I need to switch soon.
 
2014-03-28 03:59:35 PM  
LOL
 
2014-03-28 04:01:13 PM  

Attention Whore of Babylon: One of my neighbors named his "Homeland Security."


Just curious, where do you live?
 
2014-03-28 04:03:31 PM  

asynchron: Dig the techno-douche in the 5th comment in TFA.

but for an appropriate fee ($500/hr base 3 hours minimum plus travel and per diem) I could locate the offender to within about 3 feet

...Get over yourself, dude.


I have an app on my phone that's pretty good at measuring WiFi signal strength, I bet I could use it to wander around for half an hour and nail it down pretty close. I've used it to measure signal strength when we were hooking up WiFi at my last job, figuring where on the warehouse floor one access point was overtaken by the second one.
 
2014-03-28 04:03:46 PM  
I'm pretty sure basic trademark infringement rules apply here. Unfortunately it may be hard to find out who is running it though.
 
2014-03-28 04:04:31 PM  

The Googles Do Nothing: Am I the only one around here who DOESN'T bleach his poo-hole?


yes.
 
2014-03-28 04:04:35 PM  
Would it be too soon to rename my wifi to  Malaysia Airlines Flight 370?
 
2014-03-28 04:05:05 PM  

asynchron: Dig the techno-douche in the 5th comment in TFA.

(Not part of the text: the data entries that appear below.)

Formula & Space group & Method & Result \\
\hline
MgScVO4 & C2/m & r2SCAN+U & m$_e$* along b 14 mₑ; effective electron mass at 2° to the c direction 17 mₑ \\
Zr$_6$PdAu$_5$ & C2/m, monoclinic & r2SCAN & main component V$_{zz}$ of the EFG tensor at Pd 3.26 ×10²¹ V/m²; η of the EFG at Pd 0.68; Pd quadrupolar coupling constant C$_Q$ (absolute value) 52.0 MHz; frequency of the uppermost Pd NQR line 14.5 MHz \\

{"formula": "third intermediate in the aqueous cleavage of the Si-Si bond of Si(SiH3)F2-SiH3 (a cluster model of silicon) by HF2⁻", "case": "3 further explicit waters, etchant at 1 mol/L, associative path; at this point: with the bond broken and a new group on the center", "xc": "ωB97M-V/SMD//B3LYP-D4", "intrinsic atomic orbital charge on the central Si [e]": 1.68, "intrinsic atomic orbital charge on the leaving Si [e]": -0.27}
hexagonal KCuS in P63/mmc / DFT-HSE06 / mean atomic volume 22 A^3/atom
tetragonal MgSc3Pd2 in P4/mmm / PET-MAD-S 1.6 (machine-learned potential) / elastic tensor component C44 41.17 GPa / Voigt-Reuss-Hill Poisson ratio ν_VRH 0.315 / longitudinal sound speed in the polycrystalline material 4.434 km s⁻¹ / S-wave velocity of the polycrystalline material 2.304 km s⁻¹ / Debye temperature from elastic constants 284.6 K
tetragonal OF2 in I41/amd, at a pressure of 2 GPa / rVV10 (remark: without LO-TO splitting) / highest phonon wavenumber at q = 0 (without LO–TO splitting) 917 cm-1
trigonal MgCd7Te8 in P3m1 / DSH / calculated Eg 2.1 eV
monoclinic LaVO4 in C2/c, constrained to the LaNbO4 lattice / DFT-HSE06 / calculated Eg 4.5 eV [experiment: LaVO4 (P21/c): optical gap 3.4 eV (roughly, from a Tauc plot that assumes an indirect gap, at room temperature, by diffuse reflectance, on a polycrystal)]
orthorhombic NbRu in Cmmm / DFT (LDA) / density of states within about 0.4 eV of the Fermi energy 0.981 states/eV per atom
triclinic ZnZrPbO5 in P-1 / DFT-PBEsol (remark: without LO-TO splitting) / highest phonon wavenumber at q = 0 (without LO–TO splitting) 693 cm-1
WO2Cl2 in Pmc21, -2% biaxial strain in the (100) plane / DFT-HSE06 / calculated Eg 2.8 eV [experiment: unstrained WO2Cl2 (Cc): band gap 2.8 eV (UV-vis diffuse reflectance)]
L12 Ni3Co / DFT-HSE06 / calculated Eg 0.0 eV
orthorhombic MgZn2S3 in Immm / DFT-PBEsol / calculated Eg 0.4 eV
rhombohedral CdZn4Se2Te3 in R3m / DFT-PBEsol / elastic tensor component C33 98.44 GPa / elastic tensor component C44 18.86 GPa / Voigt-Reuss-Hill Poisson ratio ν_VRH 0.313 / longitudinal sound speed in the polycrystalline material 3.779 km s⁻¹ / S-wave velocity of the polycrystalline material 1.970 km s⁻¹ / Debye temperature from elastic constants 219.4 K
tetragonal Ba2SrIn in P4/mmm / DFT-PBEsol / E_f -0.2 eV atom⁻¹
Cr3Si-type Ti3Pt, shear strain of +3% between the [001] and [110] directions / DFT (LDA) / density of states within about 0.2 eV of the Fermi energy 1.264 states/eV per atom
tetragonal Ga3Al2N2As3 in I-4m2 / DFT-r2SCAN / lowest zone-center optical phonon frequency (negative if imaginary) 66.82 cm-1
tetragonal NbPt in P4/mmm / DFT-PBEsol (remark: without LO-TO splitting) / highest phonon wavenumber at q = 0 (without LO–TO splitting) 193 cm-1
AgIrCu in P4/nmm / DFT-PBEsol (remark: without LO-TO splitting) / highest phonon wavenumber at q = 0 (without LO–TO splitting) 249 cm-1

Calculated properties

DFT-PBEsol run on NbV2P in Cmcm, -3% biaxial strain in the (001) plane finished: average volume per atom = 13 Å³/atom
evGW0@r2SCAN run on SnIBr2 in C2/m, no. 12, (001) biaxial strain, ε∥ = -3%, ε⊥ = 0 finished: theoretical band gap = 4.4 eV
WC run on Mg2LuSbO6 in R3, no. 146 (remark: doubtful: it includes the strain energy of another functional's geometry) finished: formation energy from the elements = -2.5 eV/atom
DFT-HSE06 run on Hg4Se3Te in R3m, no. 160, under biaxial strain of -1% in the (0001) plane finished: theoretical band gap = 0.0 eV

Simulation summary

DFT-LDA run on HfMoCN (space group No. 156), Sn on the Mo site (SnMo), 11.1% Sn doping finished: lattice parameter along the a axis = 2.980 Å, length of lattice vector c = 5.707 Å, average of the 6 shortest interatomic distances from the doping site = 2.328 Å, lattice volume change on a per-atom basis = 1.983 %
DFT (PBEsol) run on GeSiO4 (space group No. 65), N on the O site (NO) (next to 1 Ge and 2 Si), +2% equibiaxial strain parallel to (001), a {001} plane of the underlying tetragonal lattice, N doping level 25% finished: lattice parameter along the a axis = 6.183 Å, unit-cell parameter b = 6.252 Å, length of lattice vector c = 2.829 Å, average of the 3 shortest interatomic distances from the doping site = 1.880 Å, lattice volume change on a per-atom basis = 2.148 %
DFT-LDA run on Al3PAs2 (space group No. 44), C on the P site (CP), 1-in-5 replacement finished: lattice parameter along the a axis = 3.876 Å, unit-cell parameter b = 11.67 Å, length of lattice vector c = 5.518 Å, average of the 4 shortest interatomic distances from the doping site = 1.975 Å, lattice volume change on a per-atom basis = -3.634 %
r2SCAN meta-GGA run on TiMoSi2 (space group No. 31), Zr on the Ti site (ZrTi), 12.5% Zr doping finished: lattice parameter along the a axis = 3.956 Å, unit-cell parameter b = 6.086 Å, length of lattice vector c = 4.859 Å, average of the 7 shortest interatomic distances from the doping site = 2.697 Å, lattice volume change on a per-atom basis = 1.373 %
rev-vdW-DF2 run on YNbSe4 (space group P2/m), Ti substituting for Nb, 1 in 4 finished: lattice parameter along the a axis = 5.942 Å, unit-cell parameter b = 3.746 Å, length of lattice vector c = 6.721 Å, average of the 6 shortest interatomic distances from the doping site = 2.595 Å, lattice volume change on a per-atom basis = -0.301 %
DFT (PBE) run on Ta3NbO10 (space group Pmm2), Re substituting for Ta (7-fold site), 1 in 6 finished: lattice parameter along the a axis = 3.862 Å, unit-cell parameter b = 7.478 Å, length of lattice vector c = 6.212 Å, average of the 7 shortest interatomic distances from the doping site = 2.118 Å, lattice volume change on a per-atom basis = 0.510 %
DFT (PBEsol) run on InAlAsSb (space group R3m) finished: lattice parameter along the a axis = 3.885 Å, length of lattice vector c = 20.95 Å, D_calc = 6.157 g cm⁻³, average nearest-neighbor distance = 2.734 Å, separation of the closest pair of atoms = 2.585 Å
r2SCAN+D3(BJ) run on HfZrSe2Te2 (space group P2/m), I substituting for Te, 1 in 8 finished: lattice parameter along the a axis = 6.619 Å, unit-cell parameter b = 3.871 Å, length of lattice vector c = 6.674 Å, average of the 3 shortest interatomic distances from the doping site = 3.007 Å, lattice volume change on a per-atom basis = 0.258 %
DFT (PBE) run on AlYO3 (space group No. 156), N on the O site (NO) (next to 1 Al), 8.33% N doping finished: lattice parameter along the a axis = 3.329 Å, length of lattice vector c = 6.701 Å, mean distance between the dopant and the closest atom = 1.837 Å, lattice volume change on a per-atom basis = 1.399 %
DFT-LDA run on In3Ga5As8 (space group Amm2) finished: lattice parameter along the a axis = 4.081 Å, unit-cell parameter b = 16.32 Å, length of lattice vector c = 11.57 Å, D_calc = 5.569 g cm⁻³, average nearest-neighbor distance = 2.473 Å, average nearest-neighbor distance around Ga (CN = 4) = 2.456 Å
DFT (PBE) run on LaAl2Ge2 (space group No. 164) finished: lattice parameter along the a axis = 4.337 Å, length of lattice vector c = 7.012 Å [observed: a = 4.297, c = 7.013 Å (powder, X-ray diffraction)]
DFT (PBE) run on Mg4ZnO5 (space group No. 87), Al on the Zn site (AlZn), 1-in-4 replacement finished: lattice parameter along the a axis = 6.764 Å, length of lattice vector c = 4.289 Å, average of the 6 shortest interatomic distances from the doping site = 1.994 Å, lattice volume change on a per-atom basis = 0.848 %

HSE06 predicts that Fe3Al (Fm-3m) (+1.2% biaxial strain in the (111) plane) has a volume of 12.7 A^3/atom.
HSE06 predicts that tetragonal HfN2OZr (I4mm) (at a pressure of 9 GPa) has a calculated bandgap of 2.93 eV.
HSE06 predicts that rhombohedral BCl2CsO3Zn2 (R32) (under biaxial strain of -1.5% in the (0001) plane) has a frequency of the lowest Γ-point optical mode (negative values denote imaginary frequencies) of 35.06 cm^-1.
r2SCAN gives monoclinic Ba4ClF7 (Pm) a conduction-band effective mass of 0.52 m_0.
r2SCAN predicts that trigonal Bi2Hf3P2Ta (P3m1) (remark: without LO-TO splitting) has a maximum zone-center phonon frequency (no LO-TO splitting) of 391 cm^-1.
r2SCAN predicts that monoclinic CaClO2Sb (P21/m) has a minimum first-shell distance around O of 1.961 Å and a maximum first-shell O–neighbour separation r_max of 2.184 Å.
HSE06 gives triclinic Ba4S7SeSn2 (P1) a volume of 31.0 A^3/atom.
PBEsol predicts that Ba2HoSbO6 (Fm-3m) (-3% biaxial strain in the (001) plane) (remark: not the ground state) has a magnetization M of 0.40 Bohr magnetons per atom.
First-principles data

Within DFT-r2SCAN, C15 HfZn$_2$ is found to have an energy of formation of -0.2 eV/atom.

ordered TiS$_{1.25}$Se$_{0.75}$ (P3m1) (P3m1 ordering, 15% unlike pairs) was studied in PET-MAD-S 1.6 (machine-learned potential) (remark: doubtful: it includes the strain energy of another functional's geometry), where its energy of formation equals -1.3 eV/atom.

ordered GaP$_{0.5}$As$_{0.5}$ (Ima2) was studied in MACE-MPA-0 (machine-learned potential), where its energy of formation equals -0.4 eV/atom.

Within PBE+U, MgCdFeF$_6$ (C2/c) is found to have an energy of formation of -3.0 eV/atom.

Within MS2, Cd$_6$HgSeTe$_6$ (Cm) (remark: doubtful: it includes the strain energy of another functional's geometry) is found to have an energy of formation of -0.4 eV/atom.

Within DFT-PBEsol, CoPb$_3$S$_4$ (Cmmm) (remark: not the ground state) is found to have an energy of formation of -0.3 eV/atom.

Within WC, Li$_2$TaSbO$_6$ (R3) (remark: doubtful: it includes the strain energy of another functional's geometry) is found to have an energy of formation of -2.2 eV/atom.

Within DFT-PBEsol, SnZn$_4$O$_5$ (R3m) is found to have an energy of formation of -1.4 eV/atom.

ZnSe$_2$O$_5$ (C2/c) was studied in DFT-PBEsol, where its energy of formation equals -1.0 eV/atom. As measured, ZnSe2O5 (Pbcn) has a formation enthalpy of -888.3 kJ/mol (298 K, approximate, derived from dissolution enthalpy, acid solution calorimetry).

Within DFT-PBE, Tm$_3$Co$_2$Si$_3$ (Cmcm) is found to have an energy of formation of -0.8 eV/atom.

Within MS2, W$_6$CoCu (Pm-3) (remark: doubtful) is found to have an energy of formation of 0.2 eV/atom.

Within AM05, Na$_6$CSe (P-6m2) (remark: doubtful: it includes the strain energy of another functional's geometry) is found to have an energy of formation of 0.2 eV/atom.

Within MACE-MPA-0 (machine-learned potential), Zn$_7$S$_4$Se$_3$ (R3m) is found to have an energy of formation of -0.8 eV/atom.

Within DFT-PBEsol, RuSi (Fm-3m) (remark: doubtful: it includes the strain energy of another functional's geometry) is found to have an energy of formation of 0.0 eV/atom. Experimentally, RuSi (phase not stated) has a formation enthalpy of -67 kJ/mol (298 K).

SiWO5 (I4mm) was studied in DFT-PBE, where its energy of formation equals -2.2 eV/atom.

KLaZr2O6 (Amm2) was studied in SevenNet-0 (machine-learned potential), where its energy of formation equals -3.2 eV/atom.

Within DFT (LDA), BiScO$_3$ (R3c) (remark: doubtful: it includes the strain energy of another functional's geometry) is found to have an energy of formation of -2.7 eV/atom.

Within SCAN, Ti$_2$HfC$_3$ (I4/mmm) (remark: doubtful: it includes the strain energy of another functional's geometry) is found to have an energy of formation of -1.0 eV/atom.

Within DFT-PBEsol, TiNbCo2Si2 (P21/m) (remark: doubtful: it includes the strain energy of another functional's geometry) is found to have an energy of formation of -0.8 eV/atom.

Within rev-vdW-DF2, A15 Ta$_3$Ge (Pm-3n) (remark: doubtful: it includes the strain energy of another functional's geometry) is found to have an energy of formation of -0.1 eV/atom.

NaBiO$_3$ (R-3c) was studied in DFT (LDA), where its energy of formation equals -1.2 eV/atom.

rhombohedral Li3CaMnP3 (R-3, No. 148) was studied in DFT-r2SCAN (remark: doubtful: it includes the strain energy of another functional's geometry), where its energy of formation equals -0.7 eV/atom.

Mn3AlC (Pm-3m) (spins ferromagnetic) was studied in DFT-PBEsol (remark: doubtful: it includes the strain energy of another functional's geometry), where its energy of formation equals -0.2 eV/atom.

GePbCSn (P3m1) was studied in rev-vdW-DF2, where its energy of formation equals 0.8 eV/atom.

When the (11-20) surface of Cd3SeTe2 (P3m1) (8.9 Å film) is calculated with LDA, the γ_surf is 0.3 J/m².
When Al2B3InN6 (P31m, #157) is calculated with LDA, the formation enthalpy is -0.9 eV atom⁻¹.
We ran LDA on the (1 0 0) facet of ordered Ga0.5Al0.5As (Pmn21, #31) (6.1 Å film) and found that its conduction band minimum below the vacuum level is 5.1 eV.
We ran rev-vdW-DF2 on a 2D sheet of Bi3SbTe6 (Cm, #8) (2 layers) (remark: doubtful) and found that its conduction band minimum below the vacuum level is 4.6 eV.
We ran PBEsol on Pb substituting for Al (next to 1 Ag and 4 Al) in La2AuAgAl6 (Cmm2) (1 in 18) and found that its substitution energy E_sub is 0.6 eV.
When ordered Al0.75Ga0.25H3 (R-3m, #166) is calculated with AM05, the volume per atom is 12 A^3/atom.
When the (0 1 0) facet of double perovskite O6Sr2WZn (P21/c, #14) (5.7 Å film) is calculated with PBE, the conduction band minimum below the vacuum level is 2.2 eV.
We ran PBEsol on the (1 1 1) facet of strontiofluorite (F2Sr) (16.6 Å film) and found that its γ_surf is 0.4 J/m². As measured, the (111) surface of F2Sr (Fm-3m) has a surface energy of 0.356 J/m² (single crystal, (111) face, cleavage).
We ran PBEsol on Mg5ZnO6 (Cmmm) and found that its unit cell dimension a is 4.221 angstrom, its lattice constant b is 12.67 angstrom, its unit-cell parameter c is 4.221 angstrom, its crystallographic density D_x is 4.163 g cm⁻³, its average nearest-neighbor distance ⟨d_NN⟩ is 2.102 angstrom and its shortest interatomic distance is 2.094 angstrom.
When Al2Ir (P4/mmm) is calculated with r2SCAN, the density of electronic states g(E) within roughly 0.4 eV on either side of the Fermi level is 0.276 states/eV per atom.
When a 2D sheet of AsGeSe (Pnna, #52) (3 layers) is calculated with HSE06@PBE, the ionization potential is 6.1 eV.
When a neutral Mn-on-Ni antisite (site 1 of 2) in MnNi3F8 (P2/m) (24-atom cell) is calculated with PBEsol, the computed largest spacing between adjacent energy levels near the Fermi level is 0.681 eV and the computed HOMO-LUMO gap is 0.681 eV.
When the (110) surface of TiMnGa2 (Pmmm) (8.8 Å film) is calculated with LDA, the work function Φ is 4.5 eV.
We ran PBEsol on vanadium incorporated on the molybdenum sublattice (site 2 of 2) in delta3-MoN (1 in 16) and found that its substitution energy E_sub is -1.2 eV.
We ran PBE+D4 on a 2D sheet of β-GaSe (P63/mmc, #194) (4 layers) and found that its computed min. direct gap is 1.194 eV. As measured, bulk GaSe (P63/mmc) has a smallest direct gap of 1.97 eV (powder, diffuse reflectance).
When Se (P3121, #152) is calculated with PBE+D3(BJ), the unit cell dimension a is 4.062 angstrom and the unit-cell parameter c is 5.129 angstrom. Measurements on it find a = 4.364, c = 4.959 Å (hexagonal, 299 K, X-ray diffraction).
When the (1 1 0) facet of bcc Sr (16.5 Å film) is calculated with LDA (remark: doubtful), the density of electronic states g(E) within roughly 0.2 eV on either side of the Fermi level is 1.064 states/eV per atom.
When Mn_{Ti} in C3Hf2Ti (P-3m1, #164) (1 in 4) is calculated with r²SCAN+rVV10 (remark: doubtful: it includes the strain energy of another functional's geometry), the substitution energy E_sub is 2.8 eV.
When ZnCdSi2O6 (Cm) is calculated with PBEsol, the formation energy referenced to the C2/m phases of ZnSiO3 and CdSiO3 is 4.401 meV/atom.
When a 2D sheet of ordered GeTe0.75Se0.25 is calculated with PBE, the formation enthalpy is -0.1 eV atom⁻¹.
When the (11-20) facet of BrO3Rb (R3m, #160) (9.2 Å film) is calculated with r2SCAN, the γ_surf is 0.2 J/m².
We ran PBEsol on monoclinic Bi2Pd and found that its volume per atom is 25 A^3/atom. As measured, it has a volume of 24.95 Å³/atom (diffraction).
When Nb_{W} in Se4SnW (P-6m2, #187) (1 in 4) is calculated with rev-vdW-DF2, the substitution energy E_sub is -1.5 eV.
When the (1 1 0) facet of MoOS (F-43m, #216) (9.8 Å film) is calculated with PBE, the work function Φ is 4.5 eV.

{"formula": "Si: silicon with 1 C, 1 F and 1 H added, and 2 Si removed, structure 2de668", "xc": "PBEsol", "E − E_start [eV]": 0.10}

Simulation summary

According to DFT-PBEsol, germanium-site tin (SnGe) in Pt3GeSi (Cmcm, orthorhombic) (substituted fraction x = 1/6) has an electronic density of states near the Fermi level (within about 0.4 eV) of 0.316 states/eV per atom.
At the DFT-PBEsol level, GeSi2C2Sn(0 1 0) surface (Cm, monoclinic) (5.1 Å thick film) shows an electronic density of states near the Fermi level (within about 0.2 eV) of 0.404 states/eV per atom.
According to DFT-r2SCAN, ordered Ta0.5Nb0.5N(1 0 0) surface (Imm2, orthorhombic) (8.9 Å thick film) has an electronic density of states near the Fermi level (within about 0.2 eV) of 0.458 states/eV per atom.
At the DFT-PBEsol level, chalcopyrite cadmium germanium arsenide shows a computed electronic gap between occupied and empty levels of 0.018 eV.
According to DFT (LDA), a 2D sheet of Ge3SSeTe (P3m1, trigonal) (1 monolayer) has a ΔEf of -0.08 eV atom⁻¹.
According to PET-OMAD-S (machine-learned potential), titanium nitride(0 0 1) surface (14.7 Å thick film) has an E_surf of 1.36 J/m2.
At the DFT-r2SCAN level, Fe2P-type Pt2Ge(10-10) surface (P-62m, hexagonal) (11.8 Å thick film) shows a workfunction of 5.11 eV.
According to DFT-PBE, oxygen-site nitrogen (NO) (3-fold site) in ordered Sn0.5Si0.5O2 (Cmmm, orthorhombic) (substituted fraction x = 1/16) has a net spin magnetization integrated over the cell of 1 Bohr magnetons and a largest single-site spin moment (m_max) of 0.856 Bohr magnetons.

Computed values

27R-SiC [R3m], -1% uniaxial strain along [0001]; r2SCAN meta-GGA; static dielectric constant: 9.9; vs expt.: unstrained SiC (6H, P63mc): static permittivity 9.66
BaFe₂Se₄ [I4/m]; PBEsol+SOC (remark: not the ground state); magnetization M: 0.74 μB/atom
When AlH(N(CH3)2) adsorbed on Al/Ir-terminated IrAl(110) is calculated with rev-vdW-DF2 (remark: a bond is so stretched that an adsorbate may be little more than its pieces), the smallest bond length between Al of the adsorbate and Ir of the surface is 2.40 Å, the minimum Al-Al bond length between adsorbate and surface is 2.89 Å, the smallest bond length between H of the adsorbate and Ir of the surface is 1.64 Å, the Al–N bond length in the adsorbate is 1.78 Å and the longest C–N bond in the adsorbed species is 1.46 Å.

We ran rev-vdW-DF2 on Al(hfac) adsorbed on Ir(111) (hfac: hexafluoroacetylacetonate) and found that its smallest bond length between Al of the adsorbate and Ir of the surface is 2.50 Å, its smallest bond length between O of the adsorbate and Ir of the surface is 2.13 Å, its smallest bond length between C of the adsorbate and Ir of the surface is 2.16 Å, its longest Al–O bond in the adsorbed species is 1.89 Å, its longest O–C bond in the adsorbed species is 1.44 Å and its longest carbon-carbon bond length in the adsorbate is 1.54 Å.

but for an appropriate fee ($500/hr base 3 hours minimum plus travel and per diem) I could locate the offender to within about 3 feet


So could anyone with a copy of Netstumbler or inSSIDer.   Just requires walking around and measuring signal strength.   If it's an apartment building 3 feet is a bit unrealistic without access to the apartments.   Depending on the location in the apartment and how the antennas are positioned I'd say you could realistically knock it down to 2, maybe 4 if it's not at table height.